How to complete this task – What is wanted is an exact copy of all the entries.

### Data shown ###

We ran LDA on SnSi4C5 (space group R3m) (+2.4% biaxial strain in the (10-10) plane, other dimensions held) and found that its energy relative to the unstrained cell is 20.26 meV/atom and its mean in-plane stress, positive in tension is 11.53 GPa.
We ran r2SCAN on rhombohedral CoPd (space group R3̄m, No. 166) (-1.5% biaxial strain parallel to (0001)) (remark: not the ground state) and found that its net moment is 0.00 μB per atom. As measured, unstrained CoPd (Fm-3m) has a saturation moment per atom of 1.16 μB (extrapolated to 0 K and infinite field, magnetic induction).
When orthorhombic GeSi₂ (space group Imm2, No. 44) (under 2 GPa pressure) is calculated with GW (G0W0 from PBE), the calculated smallest direct gap is 1.532 eV.
When rhombohedral BrCsPSc (space group R3m, No. 160) is calculated with MACE-MPA-0 (machine-learned potential), the bulk modulus is 32 GPa.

## Sr2Pt5Mg5 in Amm2
DFT (PBEsol) results
volume per atom: 19.9 Å3/atom

## CdSc2S4 in I-4
DFT (LDA) results
volume per atom: 24.5 Å3/atom

## elemental ruthenium in Im-3m
AM05 results
volume per atom: 13.7 Å3/atom
observed: Ru (P63/mmc): volume 13.57 Å³/atom (diffraction)

## Cu2NBr in C2
PBE+D3 results
volume per atom: 17.6 Å3/atom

DFT results

| Crystal | Space group | Theory | ΔH$_{f}$ [eV/atom] |
|---|---|---|---|
| Zr$_{13}$Ni$_{3}$Cu$_{17}$Al | P1 | r2SCAN | -0.23 |
| TiOBr | Pmmn | HSE06+D3 | -2.38 |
{"compound": "SiO2 (amorphous, 4.1 surface F per nm²)", "system": "Mo(CO)6 adsorbed, 1.45 nm² periodic slab model", "method": "r2SCAN+rVV10", "remark": "one patch of a glass that a learned potential made; the slab has a lower form", "supercell dipole moment change due to adsorption, positive when the positive end points to the vacuum [e Å]": 0.04, "vibrational zero-point term in the adsorption energy [eV]": 0.02, "ΔS_ads (harmonic, 250 °C, 1 bar) [J/(mol K)]": -177}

* PbKSb in P63mc: PBEsol (remark: doubtful) mean electronic dielectric constant ε∞ 13.88, Tr(κL)/3 at 300 K 1.154 W/m·K, κ_lat ⊥ c at 300 K 1.297 W/m·K, c-axis lattice thermal conductivity at 300 K 0.868 W/m·K, orientation-averaged phonon thermal conductivity at 300 K for isotopically pure material 1.156 W/m·K, static refractive index n(0) averaged over directions 3.725
* YLaNa2Se4 in P2/m: PBEsol B0 38 GPa
* Mg2SeTe in R-3m: TASK orientationally averaged effective hole mass (harmonic average) 0.380 m₀
* AlGaNSb in R3m: rVV10 density of states N(E) averaged over approximately EF ± 0.2 eV 0.210 states/eV per atom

###

Task response –
We ran LDA on SnSi4C5 (space group R3m) (+2.4% biaxial strain in the (10-10) plane, other dimensions held) and found that its energy relative to the unstrained cell is 20.26 meV/atom and its mean in-plane stress, positive in tension is 11.53 GPa.
We ran r2SCAN on rhombohedral CoPd (space group R3̄m, No. 166) (-1.5% biaxial strain parallel to (0001)) (remark: not the ground state) and found that its net moment is 0.00 μB per atom. As measured, unstrained CoPd (Fm-3m) has a saturation moment per atom of 1.16 μB (extrapolated to 0 K and infinite field, magnetic induction).
When orthorhombic GeSi₂ (space group Imm2, No. 44) (under 2 GPa pressure) is calculated with GW (G0W0 from PBE), the calculated smallest direct gap is 1.532 eV.
When rhombohedral BrCsPSc (space group R3m, No. 160) is calculated with MACE-MPA-0 (machine-learned potential), the bulk modulus is 32 GPa.

## Sr2Pt5Mg5 in Amm2
DFT (PBEsol) results
volume per atom: 19.9 Å3/atom

## CdSc2S4 in I-4
DFT (LDA) results
volume per atom: 24.5 Å3/atom

## elemental ruthenium in Im-3m
AM05 results
volume per atom: 13.7 Å3/atom
observed: Ru (P63/mmc): volume 13.57 Å³/atom (diffraction)

## Cu2NBr in C2
PBE+D3 results
volume per atom: 17.6 Å3/atom

DFT results

| Crystal | Space group | Theory | ΔH$_{f}$ [eV/atom] |
|---|---|---|---|
| Zr$_{13}$Ni$_{3}$Cu$_{17}$Al | P1 | r2SCAN | -0.23 |
| TiOBr | Pmmn | HSE06+D3 | -2.38 |
{"compound": "SiO2 (amorphous, 4.1 surface F per nm²)", "system": "Mo(CO)6 adsorbed, 1.45 nm² periodic slab model", "method": "r2SCAN+rVV10", "remark": "one patch of a glass that a learned potential made; the slab has a lower form", "supercell dipole moment change due to adsorption, positive when the positive end points to the vacuum [e Å]": 0.04, "vibrational zero-point term in the adsorption energy [eV]": 0.02, "ΔS_ads (harmonic, 250 °C, 1 bar) [J/(mol K)]": -177}

* PbKSb in P63mc: PBEsol (remark: doubtful) mean electronic dielectric constant ε∞ 13.88, Tr(κL)/3 at 300 K 1.154 W/m·K, κ_lat ⊥ c at 300 K 1.297 W/m·K, c-axis lattice thermal conductivity at 300 K 0.868 W/m·K, orientation-averaged phonon thermal conductivity at 300 K for isotopically pure material 1.156 W/m·K, static refractive index n(0) averaged over directions 3.725
* YLaNa2Se4 in P2/m: PBEsol B0 38 GPa
* Mg2SeTe in R-3m: TASK orientationally averaged effective hole mass (harmonic average) 0.380 m₀
* AlGaNSb in R3m: rVV10 density of states N(E) averaged over approximately EF ± 0.2 eV 0.210 states/eV per atom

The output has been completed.